RE: [Axiom-developer] Curiosities with Axiom mathematical structures

[Page, Bill]

Ralf, 

On Tuesday, March 14, 2006 9:56 AM you wrote:
> 
> On 03/14/2006 01:43 AM, Gabriel Dos Reis wrote:
> > "Bill Page" <address@hidden> writes:
> > 
> > | I agree with Martin. One should interpret:
> > | 
> > |   if Integer has Monoid(*,1)
> > | 
> > | as the question of whether F = (*,1) is a functor from 
> > | the category containing Integer to Monoid, the category
> > | of monoids.
> > 
> > 100% agreed.
> 
> But that looks like strange syntax to me. If I want to ask
> 
>    F(Integer) \in Ob(Monoid)
> 
> and I have to write "Integer has Monoid(*,1)" that does not 
> really look natural to me.
> 

Category theorists purist do not like to write set membership
because it implies that categories are always sets.
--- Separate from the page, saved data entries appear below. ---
Simulation summary

Q: What does DFT (LDA) give for TiO₂ [P3₂21] (-0.75% isotropic strain within the (0001) plane)?
A: The atomic volume is 15 Å³/atom.
Experimentally, unstrained TiO2 (P42/mnm) has a volume of 10.40 Å³/atom (diffraction).

Q: What does PET-OMAD-S (machine-learned potential) give for ordered Ga₀.₅Al₁.₅O₃ [R-3]?
A: The atomic volume is 9 Å³/atom.

Q: What does DFT-PBE give for CuCoPtNi [Pmmm]?
A: The atomic volume is 13 Å³/atom.

Task: estimate the GFN1-xTB (tight binding) result for TiS₂ [P-3m1] (+1.2% isotropic strain within the (0001) plane) (remark: doubtful: it relaxed to a cell whose proportions differ from the given one's by over 8%).
Answer: atomic volume 18 Å³/atom
When unstrained TiS2 (P-3m1) is measured, the volume is 18.96 Å³/atom (diffraction).

Task: estimate the PET-OMat-S (machine-learned potential) result for ThSb2 [P4/nmm].
Answer: atomic volume 30 Å³/atom
When ThSb2 (P4/nmm) is measured, the volume is 28.97 Å³/atom (diffraction).

Q: What does PET-OMat-S (machine-learned potential) give for ScBi2TiO6 [R3]?
A: The atomic volume is 13 Å³/atom.

Q: What does MACE-MPA-0 (machine-learned potential) give for MnVC₂ [P-6m2] (-2% uniaxial deformation along [0001])?
A: The atomic volume is 9 Å³/atom.

Task: estimate the PET-OMAD-S (machine-learned potential) result for BaIn2 [P4/nmm] (-3% uniaxial strain along [110]).
Answer: atomic volume 33 Å³/atom

Q: What does DFT-PBE give for Fe₃GaO₆ [R3] (-1% isotropic strain within the (0001) plane)?
A: The atomic volume is 10 Å³/atom.

Task: estimate the PET-MAD-S 1.6 (machine-learned potential) result for ordered TlCl₀.₅Br₀.₅ [P4mm].
Answer: atomic volume 30 Å³/atom

Task: estimate the DFT-PBE result for Sn₅Ge [Cm] (+2.4% isotropic strain within the (010) plane).
Answer: atomic volume 36 Å³/atom

Task: estimate the PET-MAD-S 1.6 (machine-learned potential) result for α-Li₃N.
Answer: atomic volume 11 Å³/atom
In experiments on it, the volume is 11.36 Å³/atom (diffraction).

Task: estimate the PET-OMat-S (machine-learned potential) result for RbYCr₂O₆ [P4/mmm].
Answer: atomic volume 12 Å³/atom

Q: What does DFT-PBEsol give for In2AsSb [R3m] (+1% uniaxial strain along [1-100])?
A: The atomic volume is 32 Å³/atom.

Q: What does PBE+D3(BJ) give for ramsdellite MnO₂ (remark: not the ground state)?
A: The atomic volume is 10 Å³/atom.
As measured, it has a volume of 9.87 Å³/atom (diffraction).

Task: estimate the DFT-r2SCAN result for rock-salt SnTe [Fm-3m].
Answer: atomic volume 32 Å³/atom
Measurements on SnTe (Fm-3m) find a volume of 31.11 Å³/atom (diffraction).

Task: estimate the DFT (LDA) result for IrNi3Ge2Si2 [Pm] (+1% biaxial strain in the (001) plane).
Answer: atomic volume 13 Å³/atom

Q: What does PBE+D3(BJ) give for W₂MoReS₈ [Pmm2] (+1.5% isotropic strain within the (010) plane)?
A: The atomic volume is 18 Å³/atom.

Q: What does DFT (LDA) give for Ag₆InAu [P4/mmm]?
A: The atomic volume is 17 Å³/atom.

Task: estimate the DFT (LDA) result for chalcopyrite MgSiN₂ [I-42d] (-2.4% isotropic strain within the (001) plane).
Answer: atomic volume 10 Å³/atom

Task: estimate the rigid-ion Morse (force field) result for ordered BaZr₀.₅Ti₀.₅O₃ [P4/mmm] (+1% uniaxial deformation along [110]).
Answer: atomic volume 14 Å³/atom

Q: What does DFT (LDA) give for Re₃Ru₅ [Pmm2]?
A: The atomic volume is 14 Å³/atom.

Task: estimate the PET-OMat-S (machine-learned potential) result for Fe4CoPdNi2 [Amm2] (+4.5% biaxial strain in the (001) plane).
Answer: atomic volume 13 Å³/atom

Q: What does r²SCAN+rVV10 give for ordered Ge₀.₅Si₀.₅P [P3m1]?
A: The atomic volume is 23 Å³/atom.

Task: estimate the SevenNet-0 (machine-learned potential) result for Co₃Ir [Pmm2] (+3% isotropic strain within the (001) plane).
Answer: atomic volume 12 Å³/atom

Task: estimate the DFT-r2SCAN result for TaRuCo₂ [P4/mmm].
Answer: atomic volume 13 Å³/atom

Task: estimate the PET-OMat-S (machine-learned potential) result for V₂HfTa₂C₅ [Immm] (-0.8% isotropic strain within the (010) plane).
Answer: atomic volume 11 Å³/atom

Task: estimate the MACE-MPA-0 (machine-learned potential) result for ordered NaBr₀.₇₅Cl₀.₂₅ [Pm-3m] (+2% isotropic strain within the (001) plane).
Answer: atomic volume 27 Å³/atom

Q: What does DFT-PBE give for AlCu [P-1] (-2% uniaxial deformation along [001])?
A: The atomic volume is 14 Å³/atom.
When unstrained AlCu (C2/m) is measured, the volume is 14.03 Å³/atom (diffraction).

Q: What does DFT-PBEsol give for ordered Hf₀.₅Ti₀.₅O₂ [I-4m2]?
A: The atomic volume is 13 Å³/atom.

Task: estimate the DFT-PBE result for Ba₂TiSnO₆ [P4/mmm].
Answer: atomic volume 14 Å³/atom

Q: What does PET-OMat-S (machine-learned potential) give for ordered Mg₀.₇₅Hg₀.₂₅Se₀.₂₅Te₀.₇₅ [R3m]?
A: The atomic volume is 33 Å³/atom.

They
prefer to posit the existence of a functor. But you are right,
describing the functor this way does not seem very "natural"
in Aldor syntax.

What if we say:

  Monoid(Integer,*,1)

denotes the particular object in Monoid (since this is what
we have to write in Aldor anyway). Then the functor F maps
Integer into Monoid(Integer,*,1):

    Integer |-> Monoid(Integer,*,1)

The objects in Monoid are categories both in the sense of
Aldor and in the sense of category theory. Then:

  Integer has Monoid(Integer,*,1)

Looks "natural" since this depends a the Aldor category
containment relation rather than an element-of relation. I.e.
the Aldor category 'Monoid(Integer,*,1)' is a sub-category
of the Aldor category containing Integer. This is just the
concept of type satisfaction in Aldor.

Regards,
Bill Page.